We can also arrive at a master equation. Now say we have a probability,

$\psi_{i_1...i_k}$ of having $i_1$ things in state 1, $i_k$ things in state $k$ etc. We write

$\psi = \sum \psi_{i_1...i_k}z_1^{i_1}\cdots z_k^{i_k}$

and $a_i^\dagger \psi = z_i \psi$, $a_i\psi = \frac{\partial}{\partial z_i} \psi$ then the master equation says

$\frac{d}{dt}\psi = H\psi$

Each transition corresponds to an operator. There is a term $a_1^{\dagger n_1}\cdots a_k^{\dagger n_1} a_1^{m_1}\cdots a_k^{m_k}$

In general, the master equation is written as

$H = \sum_{\tau \in T} r(\tau) (a_1^{\dagger n_1(\tau)}\cdots a_k^{\dagger n_k(\tau)}a_1^{m_1(\tau)}\cdots a_k^{m_k(\tau)}- N_1^{\underline m_1}\cdots N_k^{\underline m_k})$

We will attempt to solve $H\Psi = 0$, by trying

$\Psi = \prod_{i=1}^k \sum_{n_i = 0}^\infty \frac{\alpha_i^{n_i}}{n_i!} z_i^{n_i} = \prod_{i=1}^k e^{\alpha_i z_i}$
$(a_1^{\dagger n_1(\tau)}\cdots a_k^{\dagger n_k(\tau)}) \Psi = (z_1^{n_1(\tau)}\cdots z_k^{n_k(\tau)})\Psi$
$(a_1^{m_1(\tau)}\cdots a_k^{m_k(\tau)}) \Psi = (\alpha_1^{m_1(\tau)}\cdots \alpha_k^{m_k(\tau)}) \Psi$
$(N_1^{\underline m_1}\cdots N_k^{\underline m_k})\Psi = (a_1^{\dagger m_1(\tau)} a_1^{m_1(\tau)})\cdots (a_k^{\dagger m_k(\tau)} a_k^{m_k(\tau)})\Psi = (\alpha_1^{m_1(\tau)}\cdots \alpha_k^{m_k(\tau)})(z_1^{m_1(\tau)}\cdots z_k^{m_k(\tau)})\Psi$

So the master equation acting on $\Psi$ becomes

$H\Psi = \sum_{\tau \in T} r(\tau)(\alpha_1^{m_1(\tau)}\cdots \alpha_k^{m_k(\tau)})\left(z_1^{n_1(\tau)}\cdots z_k^{n_k(\tau)} - z_1^{m_1(\tau)}\cdots z_k^{m_k(\tau)}\right) \Psi$

We will assume that

$H\Psi = 0$

From which it follows that

$\frac{d}{d z_i}H\Psi = 0$

We will make use of the compact notation for the Hamiltonian as

$H = \sum_{\tau} r(\tau)\alpha^{m(\tau)}(z^{n(\tau)}-z^{m(\tau)})$
$\frac{d}{d z_i}H\Psi = \frac{d H}{d z_i}\Psi + \frac{d\Psi}{dz_i}H$

This becomes

$\sum_{\tau} r(\tau)\alpha^{m(\tau)}(n_i z^{n'(\tau)}-m_i z^{m'(\tau)}) \Psi + \alpha_i H \Psi=0$

but from the assumption, the second term vanishes. Hence,

$\sum_{\tau} r(\tau)\alpha^{m(\tau)}(n_i z^{n'(\tau)}-m_i z^{m'(\tau)}) \Psi=0$

and we let

$z_1=z_2=z_3=...=z_k=1$

which yields a solution for non-zero $\Psi$ as

$\sum_{\tau} r(\tau)\alpha^{m(\tau)}(n_i -m_i)=0$

which gives a solution to the rate equation, as asserted. Creation ex nihilo, something from nothing.

## Some notation

Consider the nth derivative of the product of $\Psi$ and $H$.

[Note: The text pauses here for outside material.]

Zr2Al3 (space group Fdd2), (100) surface, 9.6 Å film by DFT (r2SCAN) => DOS within ~0.2 eV of E$_F$ 0.654 states/eV per atom
Ga$_2$Mo$_2$Ti (space group P4/mbm, tetragonal), (100) surface plane, 16.7 Å film by r2SCAN+SOC (remark: doubtful: it includes the strain energy of another functional's geometry) => surface formation energy 2.76 J/m2
GeS2 (space group Fdd2) by optB88-vdW (remark: doubtful: it includes the strain energy of another functional's geometry) => E$_f$ -0.41 eV per atom; vs expt.: GeS2 (P21/c): formation enthalpy = -125 kJ/mol (at 298 K, by fluorine bomb calorimetry)
cubic titanium disulfide by SG4 => E$_f$ -1.28 eV per atom; vs expt.: TiS2 (A (low-temperature solid), P-3m1): formation enthalpy = -407.1 kJ/mol (298 K)
AlGa$_5$Mn$_6$ (space group Cmmm, orthorhombic), (010) surface plane, 11.4 Å film by DFT (PBEsol) => magnetic moment per atom 1.26 μ_B/atom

$\left(\frac{d}{d z_i}\right)^n H\Psi = \sum_{l+m=n}H^{(l)}\Psi^{(m)}$

and so $H^{(l)}$ and $\Psi^{(m)}$ become short hand for the lth and mth derivative respectively. In the case we consider here, this takes the simpler form as

$\sum_{l+m=n}H^{(l)}\Psi^{(m)} = \left(\sum_{l+m=n} \alpha_i^{(m)} H^{(l)}\right)\Psi$

And so we are left with the scalar $\alpha_i$ to the mth power times the lth derivative of the Hamiltonian operator. We will evaluate this at

$z_1=z_2=z_3=...=z_k=1$

Yielding

$H^{(l)} = \sum_{\tau}r(\tau)\alpha^{m(\tau)}\left(\Pi_{q=0}^l(n_i-q) - \Pi_{q=0}^l(m_i-q)\right)$

Note that the term $\Pi_{q=0}^l(n_i-q)$ will vanish iff we count over a value where $n_i=q$. The same is true for the term $\Pi_{q=0}^l(m_i-q)$.

## This is the moment

We will consider the number operator $N$ acting $l$ times on $H\Psi$

$N^l H \Psi=$

From above we know that

$H\Psi = \sum_{\tau} r(\tau)\alpha^{m(\tau)}(z^{n(\tau)}-z^{m(\tau)})\Psi$

and also that

$N^q (H \Psi) = \sum_{l+m=q}(N^l H)(N^m \Psi)= \sum_{l+m=q}\alpha_i^m (N^l H)\Psi$

For now we will consider each term $(N^l H)\Psi$ separately.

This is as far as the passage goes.